But Krispy Kreme and Chick-fil-a surprised me. They're sponsoring creation science? Seems like an odd publicity move for them. Am I now going to have to boycott them? (Not that I go to either one much already.) I've sent their pr offices an email to confirm that this sponsorship is real.

Even odder is that I don't believe there's either a Krispy Kreme or a Chick-fil-a in Santee itself. So it's not like they're neighbors.

As I was contemplating this flyer, it occurred to me that a perfect location for the Museum of Hoaxes would be to park it right next door to the Creation Museum. I could work there and stay in San Diego.

Edit: Apparently Chick-fil-a is an openly Christian corporation, which leaves Krispy Kreme as the odd-man-out in the list of sponsors.
Categories: Pseudoscience, Religion
Posted by The Curator on Fri Sep 02, 2011
Comments (22)
Well, Chick-fil-a is not *quite* a 'christian restaurant', but they are closed on Sundays, for whatever the employees and customers want to do that day.

My money is more on the owners of the local franchises putting their money in. They may not be in the town, but they may be close by.
Posted by Robin Bobcat  in  Californian Wierdo  on  Fri Sep 02, 2011  at  02:17 PM
Chick-fil-a is a Christian restaurant, Robin. They make no bones about their belief that everyone not a Christian is seriously deluded, and that only Christian morals are good. Hence their not hiring any gays.

But I didn't know about KrispyKreme. I think it's time for a note to their board of directors.
Posted by Chakolate  on  Fri Sep 02, 2011  at  08:18 PM
I didn't know about Krispy Kreme, either, but Chick-Fil-A definitely is.
Posted by George P Burdell  on  Fri Sep 02, 2011  at  08:48 PM
Ah, ok. We don't have them much out this way. I think there's one in Sacramento, but I've never been, and am unfamiliar with their theologies.

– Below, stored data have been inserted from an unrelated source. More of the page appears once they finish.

Q: What does ML-r²SCAN+rVV10 give for a trigonal cadmium bromide CdBr₂(0001) slab (space group P3̄m1)?
A: The E_vac − E_VBM is 7.52 eV.

Q: What does ML-DFT-r2SCAN give for monoclinic thorium zirconium selenide ThZrSe₆ (space group Pm)?
A: The bulk elastic modulus is 24.1 GPa.

Task: estimate the ML-DFT-r2SCAN result for Co-Al-B-Cr glass (24 at.% Al, 14 at.% B and 14 at.% Cr, balance Co) (remark: a learned potential made the glass).
Answer: formation energy -0.04 eV atom⁻¹

Task: estimate the ML-DFT-PBEsol result for cubic Na₂CaMg₃Ni₆H₁₈ (space group Fm3̄m).
Answer: electron-phonon resistivity at 300 K 6.2 μΩ·cm

Q: What does ML-r²SCAN+rVV10 with HSE06 band edges give for Cr(100) deposited on Bi₄Ge₃O₁₂(100) (remark: this method failed a lab check)?
A: The electron Schottky barrier is 1.79 eV.

Task: estimate the ML-DFT-HSE06 result for C on N's site in Zn4P6ON12 (space group I-43m) (remark: further charges may be stable).
Answer: (0/-) defect level above the top of the valence band 2.29 eV

Task: estimate the ML-r²SCAN+rVV10 result for amorphous Sb-Se-Te-S (24 at.% Se, 9 at.% Te and 5 at.% S, balance Sb) (remark: a learned potential made the glass).
Answer: dens. 5.69 g/cm^3

Task: estimate the ML-r²SCAN+rVV10 with HSE06 band edges result for Nb₃Te₄(101̄0) deposited on LaAsTe(001) (remark: this method failed a lab check).
Answer: electron Schottky barrier 0.05 eV

Task: estimate the ML-r²SCAN+rVV10 result for amorphous scandium titanium oxide (Sc₀.₈₈Ti₀.₁₂O₁.₅₆) (remark: a learned potential made the glass).
Answer: Young modulus 138 GPa

Task: estimate the ML-r²SCAN+rVV10 result for a rhombohedral PaSiBr(0001) slab (space group R3̄m).
Answer: work function Φ 4.24 eV

Q: What does ML-DFT-r2SCAN give for the (10-11) surface of KPd3Sn2 (space group P6/mmm)?
A: The work function Φ is 3.67 eV.

Q: What does ML-r²SCAN with HSE06 band edges give for VCoSi on top of CdS(0001̄) (remark: this method failed a lab check)?
A: The electron Schottky barrier is 0.51 eV.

formula, space group, functional, bulk elastic modulus [GPa]
Rh3Pt9Ru4Zn16, "P21, monoclinic", ML-r²SCAN, 194
Ni2In3Se2, "C2/m, monoclinic", ML-r2SCAN+rVV10, 57
U5Ta5Ni12Pd18, P4mm, ML-r²SCAN, 182
Cu3SrGeTc3O12, "Pmma, orthorhombic", ML-r2SCAN+U, 213
Pb3NiTi5, "P63/mcm, hexagonal", ML-r²SCAN, 110
In7OsAs8S32, C2, ML-r²SCAN, 17
AlGaSiOsW2, "P3m1, trigonal", ML-r²SCAN, 227
Li11IrGa4, P-43m, ML-r²SCAN, 36
Au5Cu4, "I4/mmm, tetragonal", ML-r²SCAN, 155
Fe2Co2NiSiGa2, "P-4m2, tetragonal", ML-r²SCAN, 186
NbSr3P3O, "Pnma, orthorhombic", ML-r2SCAN+rVV10, 52
AlMg2LiO4, "Cmmm, orthorhombic", ML-r2SCAN+rVV10, 173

tetragonal Y₈AlS₄ [I4/m, No. 87] by ML-DFT-r2SCAN => ρ(300 K) 80 μΩ-cm
β-(Al₀.₃₇₅Ga₀.₆₂₅)₂O₃/β-Al₀.₂₅In₀.₂₅Ga₁.₅O₃ heterojunction grown on β-Al₀.₂₅Ga₁.₇₅O₃(001) by an ML model of a dielectric-dependent hybrid + SOC (remark: this method failed a lab check) => ΔEc (β-Al₀.₂₅In₀.₂₅Ga₁.₅O₃ relative to β-Al₀.₇₅Ga₁.₂₅O₃) -0.65 eV
orthorhombic MnCoSn [Pnma, No. 62], (013) surface by ML-DFT-r2SCAN => vacuum work function 4.33 eV
rhombohedral Mg₅Al₅Ni₆Ru₄ [R-3m, No. 166] by ML-DFT-HSE06 => estimated Eg 0.00 eV
melt-quenched amorphous Ga₁₁Ge₃₈Se₃₅Te₁₆ by ML-DFT-HSE06 (remark: a learned potential made the glass) => estimated band gap (tail states excluded) 1.69 eV
rhombohedral La₁₂YSn₂VO₂₄ [R-3, No. 148] by ML-DFT-r2SCAN => electron effective mass m* 18.5 m0
Im-3m W(110) grown on Pna2₁ MgSiN₂(100) by ML-r²SCAN+rVV10 (remark: this method failed a lab check) => work of separation (WoS) 2.64 J m-2
Al0.125Ga0.875P0.6875Sb0.3125/Si0.78125Ge0.21875 on Ge(110) by ML-HSE06 + SOC (remark: this method failed a lab check) => ΔEc (Si₀.₇₈₁₂₅Ge₀.₂₁₈₇₅ relative to Al₀.₁₂₅Ga₀.₈₇₅P₀.₆₈₇₅Sb₀.₃₁₂₅) -0.55 eV
largely disordered Al₃Cd on top of a-Al₂O₃ by ML-DFT-r2SCAN (remark: a learned potential made the glass; this method failed a lab check) => Φm,eff 3.56 eV
amorphous Sb64Mg36 oxide by ML-DFT-r2SCAN (remark: a learned potential made the glass) => estimated bandgap energy with band tails included 2.72 eV
orthorhombic BaSi₆N₈ [Imm2, No. 44] by ML-DFT-r2SCAN => ε_inf 4.43
HgZnTe2 [P-4m2], Te on Hg's site by ML-r²SCAN+rVV10 with HSE06 band edges (remark: further charges may be stable) => ε(0/+1) − Ev 0.21 eV
monoclinic S₁₀Na₂₁NbO₇ [P2₁, No. 4] by ML-r²SCAN+rVV10 => ΔEf -1.50 eV per atom
K8As2Te [Immm] by ML-DFT-r2SCAN => total (electronic + ionic) dielectric constant 11.9
orthorhombic Sc₂Zn₆InNi₂Pt [Amm2, No. 38], diffusion of interstitial Zn, path: the easiest by ML-r²SCAN on a learned potential's paths => diffusion energy barrier 0.27 eV
monoclinic Ni₅Ge₃ [Cm, No. 8], (010) surface by ML-RPBE => adsorption energy of atomic nitrogen at the GGA-RPBE level 0.63 eV
NiTa2O6 [Pbcn] by ML-r²SCAN+U, with HSE06's ε∞ => total (electronic + ionic) dielectric constant 24.3
K2DyYO4 [P2/m] by ML-DFT-r2SCAN => electron effective mass m* 0.70 m0
Na4UO5 [I4/m] by ML-r²SCAN+U => shear modulus 41.6 GPa
Cu, dilute Se solute by ML-DFT-r2SCAN => ΔH_sol (elemental solute reference) 0.71 eV
hexagonal BeTe [P6₃mc, No. 186], Li_Be center by an ML model of the study of a defect (r²SCAN, against HSE06's band edges, with one trapped carrier's self-interaction removed) (remark: further charges may be stable) => defect formation energy for a midgap Fermi level, minimized over the allowed atomic chemical potentials -0.25 eV
Cu3LuZn2O6 [P21/m] by ML-DFT-HSE06 => estimated Eg 2.36 eV
RhSc on amorphous ZrO2 with 4.5 O/nm² between them by ML-DFT-r2SCAN (remark: a learned potential made the glass) => work of separation W_sep without relaxation 4.36 J m-2
Au(111) deposited on NaCl(001) by ML-r²SCAN+rVV10 (remark: this method failed a lab check) => interfacial cleavage energy 0.41 J m-2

I know that In-N-Out puts bible references on their packaging, but they're tucked away hidden, and are just point to the parts where they're talking about how awesome food is.
Posted by Robin Bobcat  in  Californian Wierdo  on  Sat Sep 03, 2011  at  02:16 AM
I've never liked chick-fil-aaaa because their advertising has always creeped me out even worse than the burger-king who thinks nothing of invading the privacy of couples bedrooms. Chick's advertising though is even more tasteless to me having a beautiful cow begging you to eat beautiful chickens instead of her reminding us all that we're carnivores). In my mind Chick is more a blood-letting-dripping-house of slaughtering 'vampiratic' vile red-neck idiots................ ..................so, just having to drive by one of their facilities makes me not only uncomfortable, but too near vomiting.
Posted by hulitoons  in  Abingdon, Maryland  on  Sun Sep 04, 2011  at  07:41 AM
Is it just me or does the poster remind you of a girl in daisy dukes?
Posted by Fred in na gadda da vida  on  Sun Sep 04, 2011  at  05:37 PM
No idea about Krispy Kreme, but definitely not surprised Chick-Fil-A is sponsoring.

(from Wikipedia)
The company's official statement of corporate purpose says that the business exists "To glorify God by being a faithful steward of all that is entrusted to us. To have a positive influence on all who come in contact with Chick-fil-A."
Posted by CSMcDonald  on  Sun Sep 04, 2011  at  06:31 PM
Ahhh, so selecting one critter over another makes them a suitable 'GOD'? Heaven help me if you please and keep me far from this playground of smug, grim reapers. Anyway I thought fish was the favored Biblical food since I recall it was mostly fishermen that were gathered.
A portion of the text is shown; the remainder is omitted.